**TASK OBJECTIVE**
Copy out exactly the lines from the start of the data to the line containing "rev-vdW-DF2 run on I". Include both.

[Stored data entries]
::::
r2SCAN-D4//ωB97X-D3(BJ) run on the gas-phase dissociative electron attachment e⁻ + Si(iPr)F3 → SiF3 + iPr⁻ (remark: not checked against measurements) finished: thermochemical threshold at 0 K = 4.06 eV
r2SCAN+rVV10 run on m-HfO₂(-111) surface with mixed hydroxylation, 2.3 bridging and 2.3 terminal OH per nm², reaction O-H* + Ru(EtCp)2 → O-Ru(EtCp)* + EtCpH (first ligand exchange), slab model with a 1.31 nm² lateral cell (remark: the reference surface relaxed to a lower form) finished: Ru-O bond length of the newly formed bond in the product = 1.88 Å
rev-vdW-DF2 run on I loss from SiI₂N(C(CH₃)(NCH(CH₃)₂))(CH(CH₃)₂)* to give SiIN(C(CH₃)(NCH(CH₃)₂))(CH(CH₃)₂)* and I* on Ni-terminated δ-Ni₂Si(100) (cell with b < a < c) (remark: this method missed its lab check) finished: activation barrier relative to the adsorbed reactant = 0.24 eV
RPBE on r2SCAN geometries run on hexagonal Ti₅Si₃ in P6₃/mcm, No. 193, Au impurity, chemical potentials bounded by the elemental phases or spontaneous vacancy formation, competing compounds not considered (remark: not checked against measurements) finished: Q_int (equilibrium, Ti-rich, from the most stable site) = 2.24 eV, Q_int (equilibrium, Si-rich, from the most stable site) = 1.72 eV
rev-vdW-DF2 run on CH3CHCH3 adsorbed on Co/Si-terminated CoSi(100) finished: closest C(ads)–Si(surf) contact = 1.96 Å, closest H(ads)–Co(surf) contact = 1.83 Å, C–C bond length in the adsorbate = 1.53 Å, C–H bond length in the adsorbate = 1.16 Å
LAK on r2SCAN geometries run on amorphous InGaZnO4 of low density (4.75 g/cm³), O atom (bonded to 1 In, 1 Ga and 2 Zn; 2.41 Å from the defect) at interstitial H (charge -1; as H on metal; nearest metals In at 1.9 Å, Zn at 1.9 Å, In at 2.3 Å, Ga at 3.1 Å and In at 3.3 Å) (remark: such values missed their lab check; a learned potential made the glass; usually not the lowest form at this charge; includes a lasting rearrangement of the glass) finished: ¹⁷O quadrupolar coupling constant C_Q = -2.45 MHz
HSE run on amorphous oxide with a metal composition of In:Ga:Zn = 4:1:1, O vacancy (charge +1; the missing O was bonded to 1 In, 1 Ga and 2 Zn; nearest metals Ga at 1.7 Å, Zn at 2.3 Å, In at 2.4 Å, Zn at 2.5 Å and Zn at 3.3 Å) (remark: not checked against measurements; a learned potential made the glass; it may ionize in a larger cell) finished: Eq − ½(E_(q−1) + E_(q+1)) (> 0: charge state q never stable) = 0.57 eV
HSE06 on r2SCAN geometries run on amorphous In-Ga-Zn oxide (In:Ga:Zn = 1:1:4), O atom (bonded to 1 Ga and 3 Zn; 3.14 Å from the defect) at an O vacancy (charge 0; the missing O was bonded to 1 Ga and 3 Zn; nearest metals Zn at 1.5 Å, Ga at 1.6 Å, Zn at 2.2 Å, Zn at 2.6 Å and Zn at 2.8 Å) (remark: such values missed their lab check; a learned potential made the glass; includes a lasting rearrangement of the glass) finished: ¹⁷O quadrupolar coupling constant C_Q = 3.15 MHz
rev-vdW-DF2 run on W(C₆H₆)(CO)₃ (solid), molecular crystal in the P21/m structure, primitive cell of 2 formula units (remark: this method missed its lab check on differences between like compounds) finished: ΔZPVE (solid → vapor) = -4.4 kJ mol⁻¹
r2SCAN+rVV10 run on ferroelectric orthorhombic phase of ZrO₂ with 6.25% Ge on cation sites, the dopants filling neighbouring cation layers perpendicular to [010] one after another, unstrained Zr₃₀Ge₂O₆₄ supercell (remark: not checked against measurements) finished: lattice parameter a = 5.285 Å, b-axis length = 5.052 Å, c-axis lattice constant = 5.075 Å
DD-PBE0 run on substitutional nitrogen impurity (N_O) in an amorphous oxide of Ga and Zn in the atomic ratio 2:1, on a threefold-coordinated O site with Ga neighbors at 1.85, 1.90 and 1.90 Å in the pristine host (remark: a learned potential made the glass; not checked against measurements, and a related check on crystals missed; a single hole may be bound too weakly; one site in one model) finished: effective two-electron correlation energy (U_eff) = -0.43 eV
PBEsol + Landauer transport run on Mg substituting for Ru at the Σ3 (112)[1-10] symmetric tilt grain boundary in CsCl-type RuAl, 2.29 at/nm² of solute (remark: the same calculation in r2SCAN missed its lab check on pure metals' clean boundaries; the solute changed the boundary's structure; may not be converged) finished: solute-induced increase in specific grain boundary resistance = 0.523 fΩ m², RA product = 1.15 fΩ m², average reflection probability R = 61.0 %, specific Landauer conductance (per unit area) = 0.5328 ×10¹⁵ S/m²
HSE06 ΔSCF on r2SCAN+rVV10 geometries run on clean α-Al₂O₃(0001), surface Al atom (bonded to 3 O, and to Cl of the adsorbate; 0.3 Å above the adsorbate-free surface's top heavy atom) beside reacted GeCl4 (split into Cl3Ge (on Al and O) and Cl (on Al)), surface coverage 0.73 nm⁻² (remark: its lab check passed, but had no case like this; its calibration, in a metal, may not carry over; other products may be lower) finished: Al 2p3/2 core ionization energy (relative to the vacuum level of the surface with no adsorbate, calibrated using one experimental peak) = 78.83 eV
r2SCAN+rVV10//rev-vdW-DF2 run on decomposition of surface-bound OC(O)CC(O)CFO to surface-bound OC(O)CC(O)CO and fluorine adatom on Cu(111) (remark: the same calculation in rev-vdW-DF2 missed its lab check; a lower path, on which other bonds change too, may exist) finished: activation barrier relative to the adsorbed reactant = 1.26 eV
PBE0-D3(BJ)/SMD//B3LYP-D4 run on reaction of the Ta₂O₅ model cluster TaO(OH)₂-OTaO(OH)₂ with two molecules of HF in water that breaks the Ta–O bond, via initial addition of the incoming ligand to the metal, 1 M etchant as a preformed complex, 3 added explicit waters (remark: this method missed its lab check; includes the metal's uptake of water; the metal may hold too few waters; forms with a further bridge, which can be much lower, were left out) finished: Gibbs free energy of the reactant complex relative to the separated reactants at 25 °C = -63.1 kJ mol⁻¹, Gibbs free energy of the first transition state (Ta-F bond formation and H transfer) relative to the separated reactants at 25 °C = -43.5 kJ mol⁻¹, Gibbs energy change at 25 °C from the separated reactants to the first intermediate (bond uncleaved, metal bearing a new group other than water) = -106.0 kJ mol⁻¹, Gibbs energy of the Ta–F bond-forming transition state (TS2) at 25 °C measured from the reactants at infinite separation = -63.1 kJ mol⁻¹, Gibbs free energy of the second intermediate (bond intact, new non-water ligand on the metal) relative to the separated reactants at 25 °C = -72.6 kJ mol⁻¹, G(INT3) − G(separated reactants) at 25 °C with the bond intact and a new non-water group bound to the metal = -141.0 kJ mol⁻¹
r²SCAN run on cubic ReAl₁₂ in Im-3, No. 204, r²SCAN geometry finished: ρ₀ × λ, isotropic constant electron mean free path = 23.4 ×10⁻¹⁶ Ω m²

compound; symmetry; case; functional; remark; result
MnMoV₂(110); Fm3̄m; thickness t = 4.2 Å; GGA-PBEsol; -; density of states within about 0.2 eV of the Fermi level 1.117 states/eV per atom
ordered FeGe₀.₅Si₀.₅; P4/mmm; -; mTASK; -; density of states within about 0.2 eV of the Fermi level 0.160 states/eV per atom
AsGa₃InSb₃; R3m; -; SOGGA; -; density of states within about 0.2 eV of the Fermi level 0.062 states/eV per atom
Al; R-3m; (10-11) surface, 12.2 Å film; r²SCAN; -; density of states within about 0.2 eV of the Fermi level 0.409 states/eV per atom
LaMg₂Sn₂Zn₂; -; (112̄0)-oriented film, with a thickness of about 9 Å, orientation given in the ordered crystal's own axes; GGA-PBEsol; -; density of states within about 0.2 eV of the Fermi level 0.419 states/eV per atom
BRh₃Sn(100); I4/mcm; thickness t = 11.4 Å; HSE; -; density of states within about 0.2 eV of the Fermi level 0.218 states/eV per atom
Ir3Rh2; I4/mmm; (110) surface, 7.6 Å film; r²SCAN; -; density of states within about 0.2 eV of the Fermi level 1.577 states/eV per atom
AsNdOZn; P4/nmm; -; EV93; -; "density of states within about 0.2 eV of the Fermi level 1.259 states/eV per atom; spin polarisation near the Fermi level 99.02 %; largest spin moment on one atom 2.906 μB"
Pd₂Te₃(112̄0); R3̄m; thickness t = 8.1 Å; GGA-PBEsol; -; density of states within about 0.2 eV of the Fermi level 0.507 states/eV per atom
InBNP; Cm; -; vdW-DF2; -; density of states within about 0.2 eV of the Fermi level 0.240 states/eV per atom
Co₃Ru₂; -; (001)-oriented film, t_film ≈ 13 Å, surface ∥ parent {110}_cubic, outermost Ru → Pd; r²SCAN; -; "density of states within about 0.2 eV of the Fermi level 0.921 states/eV per atom; spin polarisation near the Fermi level -58.26 %; largest spin moment on one atom 2.128 μB"
F₆PdTa; C2/m; 2D form, 2 layers thick; HSE06+D3(BJ); -; density of states within about 0.2 eV of the Fermi level 0.555 states/eV per atom
AsSc₂Te(112̄0); R3̄m; thickness t = 13.8 Å; HSE; -; density of states within about 0.2 eV of the Fermi level 0.391 states/eV per atom
Ga₂GeRh₂; P3̄m1; -; GGA-PBEsol; -; "density of states within about 0.2 eV of the Fermi level 0.522 states/eV per atom; shear modulus (Hill average) 47.44 GPa; Young's modulus (Hill average) 129.4 GPa; elastic constant C11 215.3 GPa; elastic constant C12 115.2 GPa; elastic constant C13 134.1 GPa"
AuCu₅; -; (101̄0)-oriented film, approximately 12 Å in thickness, {11-20}-oriented with respect to the parent hexagonal axes; r²SCAN; -; density of states within about 0.2 eV of the Fermi level 0.271 states/eV per atom
CoFePt₂(010); Cm; thickness t = 8.0 Å; HSE; -; "density of states within about 0.2 eV of the Fermi level 0.264 states/eV per atom; spin polarisation near the Fermi level -22.21 %; largest spin moment on one atom 3.554 μB"
CoGe₄Pt₂(010); C2/m; thickness t = 8.3 Å; r²SCAN; -; density of states within about 0.2 eV of the Fermi level 0.477 states/eV per atom
In₃S₂Se₂(110); C2/m; thickness t = 11.1 Å; BEEF-vdW; -; density of states within about 0.2 eV of the Fermi level 0.255 states/eV per atom
PtRh₂(100); I4/mmm; thickness t = 9.5 Å; rev-vdW-DF2; doubtful; density of states within about 0.2 eV of the Fermi level 1.773 states/eV per atom
Au₆Ca₂Sb(101̄0); P3̄m1; thickness t = 11.0 Å; HISS; -; density of states within about 0.2 eV of the Fermi level 0.279 states/eV per atom
Nb₂O₈TiW(010); Cmmm; thickness t = 3.4 Å; r²SCAN; -; density of states within about 0.2 eV of the Fermi level 0.736 states/eV per atom
NbS₄Te₂W₂; Cm; 2D form, 1-layer-thick film; rev-vdW-DF2; -; density of states within about 0.2 eV of the Fermi level 0.381 states/eV per atom
La4CoTe2; I4/mmm; (100) surface, 9.7 Å film; r2SCAN+rVV10; -; density of states within about 0.2 eV of the Fermi level 0.947 states/eV per atom
GaNi₂Ti; P4/mmm; -; optPBE-vdW; -; "density of states within about 0.2 eV of the Fermi level 0.814 states/eV per atom; mean Fermi velocity 2.685 10⁵ m/s"
Ta; Im-3m; (311) surface, 3.5 Å film; GGA-PBEsol; -; density of states within about 0.2 eV of the Fermi level 1.438 states/eV per atom
NiTi₃; -; (001)-oriented film, ~8 Å thick; r²SCAN; -; density of states within about 0.2 eV of the Fermi level 1.355 states/eV per atom
Ag₂Al₂Ba(100); P4/nmm; thickness t = 6.9 Å; HSE; -; density of states within about 0.2 eV of the Fermi level 0.522 states/eV per atom
MoPdTa₂(110); P4/mmm; thickness t = 9.1 Å; r2SCAN+SOC; doubtful; density of states within about 0.2 eV of the Fermi level 0.673 states/eV per atom
Ag₃Y₄Zn(110); P4/mmm; thickness t = 10.1 Å; r²SCAN; -; density of states within about 0.2 eV of the Fermi level 0.867 states/eV per atom
Mg2ScSn3; Cmmm; (010) surface, 21.4 Å film; BEEF-vdW; -; density of states within about 0.2 eV of the Fermi level 0.524 states/eV per atom
SrPdZnSn2; -; (100) film, about 9 Å thick (on the ordered crystal's own axes); GGA-PBEsol; doubtful; density of states within about 0.2 eV of the Fermi level 0.558 states/eV per atom
Au₂Cu₂PdZn₂(001); C2/m; thickness t = 6.3 Å; optB88-vdW; -; density of states within about 0.2 eV of the Fermi level 0.353 states/eV per atom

We ran WC on GeInSb3Te7 (No. 156) and found that its mean density of states in a window of roughly ±0.4 eV centred on E_F is 0.208 states/eV per atom.
When SnPbO3 (No. 38) (biaxially strained by -3.6% in the (001) plane) is calculated with LDA, the conduction-band effective mass is 0.30 m₀.
We ran GGA-PBEsol on 4H-BaMnO3 (No. 194) (biaxially strained by -1.5% in the (11-20) plane) (remark: not the ground state) and found that its lattice parameter a is 5.567 angstrom, its lattice constant c is 9.046 angstrom, its density is 6.492 g/cc, its mean NN distance is 2.075 angstrom, its shortest Mn nearest-neighbour distance is 1.893 angstrom and its longest Mn bond length in the first coordination shell is 1.917 angstrom. As measured, unstrained BaMnO3 (4H hexagonal, P63/mmc) has a = 5.683, c = 9.356 Å (powder, X-ray diffraction). As measured, unstrained BaMnO3 (β, hexagonal, P63/mmc) has a density of 6.11 g/cm³ (X-ray density).
When xenotime YPO4 (I41/amd) (+6.75% shear strain between [100] and [001]) is calculated with LDA, the elastic strain energy is 13.03 meV atom⁻¹ and the shear stress is 5.348 GPa.
When vacancy-ordered double perovskite Cs2TiCl6 is calculated with MACE-MPA-0 (machine-learned potential), the V/N is 33.1 Å³/atom. Experimentally, it has a volume of 29.64 Å³/atom (diffraction).
When HfWO5 (I4mm) is calculated with GGA-PBE (remark: doubtful), the conduction-band effective mass is 0.43 m₀.
We ran GGA-PBE on Ca2InTaO6 (No. 123) and found that its heat of formation is -2.47 eV/atom.
When BeZn2S2Se (No. 156) is calculated with PET-OMAD-S (machine-learned potential), the bulk elastic modulus is 75 GPa.
When thenardite (Na2SO4) (No. 70) (biaxially strained by +1.5% in the (001) plane) is calculated with GGA-PBEsol (remark: doubtful), the direction-averaged hole mass m_h (harmonic mean) is 6.789 m₀.
We ran GGA-PBEsol on alpha-quartz SiO2 (No. 154) (uniaxial strain ε = +2.25% along [0001]) (remark: without LO-TO splitting) and found that its top zone-centre optical mode is 1147 cm^-1. Measurements on unstrained SiO2 (P3221) find a highest zone-centre phonon of 1157 cm⁻¹ (1.5 K, infrared reflectivity fit).
We ran GFN1-xTB (tight binding) on GaAlP2 (P3m1) (+1.2% biaxial strain in the (11-20) plane) and found that its elastic strain energy is 2.767 meV atom⁻¹ and its mean in-plane stress (negative in compression) is 1.670 GPa.
We ran rev-vdW-DF2 on ordered ReSe0.5Te1.5 (No. 156) and found that its heat of formation is 0.16 eV/atom.
When Ge2Sb2Te5 (No. 8) is calculated with GGA-PBE, the density is 5.875 g/cc, the mean NN distance is 2.848 angstrom, the lattice parameter a is 13.68 angstrom, the b is 6.121 angstrom, the lattice constant c is 9.654 angstrom and the angle between the a and c axes of the conventional cell is 134.1 degrees. In the lab, Ge2Sb2Te5 (phase not stated) shows a density of 6.15 g/cm³ (approximate).
When cubic perovskite BaTiO3 is calculated with GGA-PBE (remark: without LO-TO splitting), the top zone-centre optical mode is 453 cm^-1. When BaTiO3 (P4mm) is measured, the highest zone-centre phonon is 519 cm⁻¹ (polycrystal, Raman).
We ran GGA-PBEsol on W6PtAg (Pm-3) and found that its mean density of states in a window of roughly ±0.2 eV centred on E_F is 0.847 states/eV per atom.
We ran GGA-PBEsol on Li2IrO3 (C2/m) (+1% uniaxial strain along [001]) and found that its V/N is 12.8 Å³/atom.
We ran GGA-PBEsol on LaB3O6 (C2/c) (remark: doubtful) and found that its direction-averaged hole mass m_h (harmonic mean) is 2.176 m₀.
When ordered Ge0.5Si0.5O2 (No. 65) is calculated with SevenNet-l3i5 (machine-learned potential), the V/N is 8.8 Å³/atom.
When Ta4WZr2C7 (No. 8) is calculated with GGA-PBE, the mean density of states in a window of roughly ±0.4 eV centred on E_F is 0.298 states/eV per atom.
When Cu2Cr2V2O11 (No. 12) is calculated with PBE+U, the magnetic moment is 0.12 μ_B/atom.
When Rb2SnBrClI4 (No. 107) is calculated with GGA-PBE (remark: doubtful), the direction-averaged hole mass m_h (harmonic mean) is 0.945 m₀.
When AlGaO3 (R-3) (+1.5% biaxial strain in the (0001) plane) is calculated with GGA-PBEsol, the lattice parameter a is 4.960 angstrom, the lattice constant c is 13.14 angstrom, the density is 5.152 g/cc, the mean NN distance is 1.901 angstrom, the shortest Al nearest-neighbour distance is 1.894 angstrom and the longest Al bond length in the first coordination shell is 1.974 angstrom.
We ran Tersoff (force field) on ordered Si0.5Ge0.5 (No. 119) (uniaxial strain ε = +2% along [110]) (remark: without LO-TO splitting) and found that its top zone-centre optical mode is 504 cm^-1. Experimentally, Si0.5Ge0.5 (diamond-type random alloy, Fd-3m) has a highest zone-centre phonon of 490 cm⁻¹ (film, 300 K, Raman scattering).
We ran SevenNet-0 (machine-learned potential) on BaZrO3 (I4/mcm) (-1.5% uniaxial strain along [001]) (remark: doubtful) and found that its lowest Γ-point phonon frequency excluding acoustic modes (imaginary reported as negative) is -49.07 cm^-1.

{"compound": "ReMoS4", "space_group": "P-6m2", "method": "LDA", "V/N [Å³ per atom]": 16.6}
{"compound": "inverse spinel magnesium orthotitanate", "space_group": "Imma", "system": "biaxial ε∥ = +1.5%, (001) plane", "method": "PET-MAD-S 1.6 (machine-learned potential)", "V/N [Å³ per atom]": 10.9}
{"compound": "MoAu5", "space_group": "Cmmm", "method": "BEEF-vdW", "remark": "not the ground state", "V/N [Å³ per atom]": 18.4}
{"compound": "Nb9Mo", "space_group": "P4/mmm", "method": "r2SCAN", "V/N [Å³ per atom]": 17.7}
{"compound": "CuAg9", "space_group": "P4/m", "system": "biaxial ε∥ = +3%, (100) plane", "method": "EAM (force field)", "V/N [Å³ per atom]": 17.0}
{"compound": "HgCuSSe", "space_group": "P3m1", "method": "PET-OMat-S (machine-learned potential)", "V/N [Å³ per atom]": 23.6}
{"compound": "Co5Hf4Mg", "space_group": "P4/mmm", "method": "PBEsol", "V/N [Å³ per atom]": 14.7}
{"compound": "LiNbO3-type ZnGeO3", "space_group": "R3c", "system": "-2.4% biaxial strain in the (11-20) plane", "method": "LDA", "V/N [Å³ per atom]": 9.2}
{"compound": "AgTl2Sb", "space_group": "Amm2", "system": "at a pressure of 1 GPa", "method": "PBEsol", "V/N [Å³ per atom]": 26.9}
{"compound": "Ni5Co2Cu5", "space_group": "C2/m", "method": "PBEsol", "V/N [Å³ per atom]": 10.8}
{"compound": "B2 barium oxide", "method": "PBEsol", "V/N [Å³ per atom]": 18.0}
{"compound": "iron monoboride (FeB)", "space_group": "Cmcm", "system": "ferromagnetic alignment", "method": "LDA", "V/N [Å³ per atom]": 7.6, "measured": "FeB (Pnma): volume 8.23 Å³/atom (300 K, diffraction)"}
{"compound": "AgTeS2", "space_group": "Pmn21", "system": "biaxial ε∥ = +1%, (010) plane", "method": "r2SCAN", "V/N [Å³ per atom]": 25.3}
{"compound": "Ag4Au3Sr2", "space_group": "Fmmm", "system": "ε_[001] = -1.5%, uniaxial", "method": "PBEsol", "V/N [Å³ per atom]": 20.8}
{"compound": "Li5PO", "space_group": "P4/mmm", "method": "MS2", "V/N [Å³ per atom]": 11.1}
{"compound": "Np2Te5", "space_group": "P42/nmc", "system": "ε_[110] = +0.5%, uniaxial", "method": "PET-OMat-S (machine-learned potential)", "V/N [Å³ per atom]": 29.6}
{"compound": "Sb2S3", "space_group": "R-3c", "system": "at 0.5 GPa", "method": "PBEsol", "remark": "doubtful: it relaxed to a cell whose proportions differ from the given one's by over 8%", "V/N [Å³ per atom]": 25.6, "measured": "Sb2S3 (Pnma) at ambient pressure: volume 24.22 Å³/atom (128 K, diffraction)"}
{"compound": "Cu2CdSiSe3Te", "space_group": "Cm", "method": "PBEsol", "V/N [Å³ per atom]": 23.3}
{"compound": "NiMn5", "space_group": "P4/mmm", "method": "PET-OMat-S (machine-learned potential)", "V/N [Å³ per atom]": 11.3}
{"compound": "Hg2Sn2SeTe3", "space_group": "R-3m", "method": "r2SCAN", "V/N [Å³ per atom]": 28.9}
{"compound": "Nb2W2C3", "space_group": "C2/m", "method": "r2SCAN", "V/N [Å³ per atom]": 12.0}
{"compound": "CoIn2", "space_group": "Fddd", "system": "+0.75% uniaxial strain along [001]", "method": "HSE06", "V/N [Å³ per atom]": 18.0, "measured": "unstrained CoIn2 (Fddd): volume 18.46 Å³/atom (diffraction)"}
{"compound": "Hg2Cd3Se5", "space_group": "Imm2", "method": "vdW-DF-cx", "V/N [Å³ per atom]": 28.5}
{"compound": "Y4CSn2", "space_group": "I4/mmm", "method": "PBEsol", "V/N [Å³ per atom]": 25.3}
{"compound": "HfCo4Ge6", "space_group": "I-42m", "system": "-0.5% uniaxial strain along [110]", "method": "PBEsol", "V/N [Å³ per atom]": 14.5}
{"compound": "AlSc3O", "space_group": "Pm-3m", "system": "biaxial ε∥ = +3%, (111) plane", "method": "r2SCAN", "V/N [Å³ per atom]": 17.6}
{"compound": "Y3In2N5", "space_group": "Immm", "method": "SevenNet-0 (machine-learned potential)", "V/N [Å³ per atom]": 14.2}
{"compound": "TaNbPd4", "space_group": "Cmmm", "system": "+2% biaxial strain in the (001) plane", "method": "HSE06", "V/N [Å³ per atom]": 16.2}
{"compound": "Gd2CN2O2", "space_group": "P-3m1", "system": "+1.6% biaxial strain in the (0001) plane", "method": "r2SCAN", "V/N [Å³ per atom]": 14.8}
{"compound": "Cu7Au3", "space_group": "C2/m", "system": "ε_[100] = +1.2%, uniaxial", "method": "r2SCAN", "V/N [Å³ per atom]": 13.4}
{"compound": "SbAsTe3", "space_group": "P21/m", "method": "PET-OMat-S (machine-learned potential)", "V/N [Å³ per atom]": 33.2}
{"compound": "Cu4Ni3Ir", "space_group": "Cmm2", "method": "MACE-MPA-0 (machine-learned potential)", "V/N [Å³ per atom]": 12.0}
::::
**ANSWER FOR THIS EXERCISE**
r2SCAN-D4//ωB97X-D3(BJ) run on the gas-phase dissociative electron attachment e⁻ + Si(iPr)F3 → SiF3 + iPr⁻ (remark: not checked against measurements) finished: thermochemical threshold at 0 K = 4.06 eV
r2SCAN+rVV10 run on m-HfO₂(-111) surface with mixed hydroxylation, 2.3 bridging and 2.3 terminal OH per nm², reaction O-H* + Ru(EtCp)2 → O-Ru(EtCp)* + EtCpH (first ligand exchange), slab model with a 1.31 nm² lateral cell (remark: the reference surface relaxed to a lower form) finished: Ru-O bond length of the newly formed bond in the product = 1.88 Å
rev-vdW-DF2 run on I loss from SiI₂N(C(CH₃)(NCH(CH₃)₂))(CH(CH₃)₂)* to give SiIN(C(CH₃)(NCH(CH₃)₂))(CH(CH₃)₂)* and I* on Ni-terminated δ-Ni₂Si(100) (cell with b < a < c) (remark: this method missed its lab check) finished: activation barrier relative to the adsorbed reactant = 0.24 eV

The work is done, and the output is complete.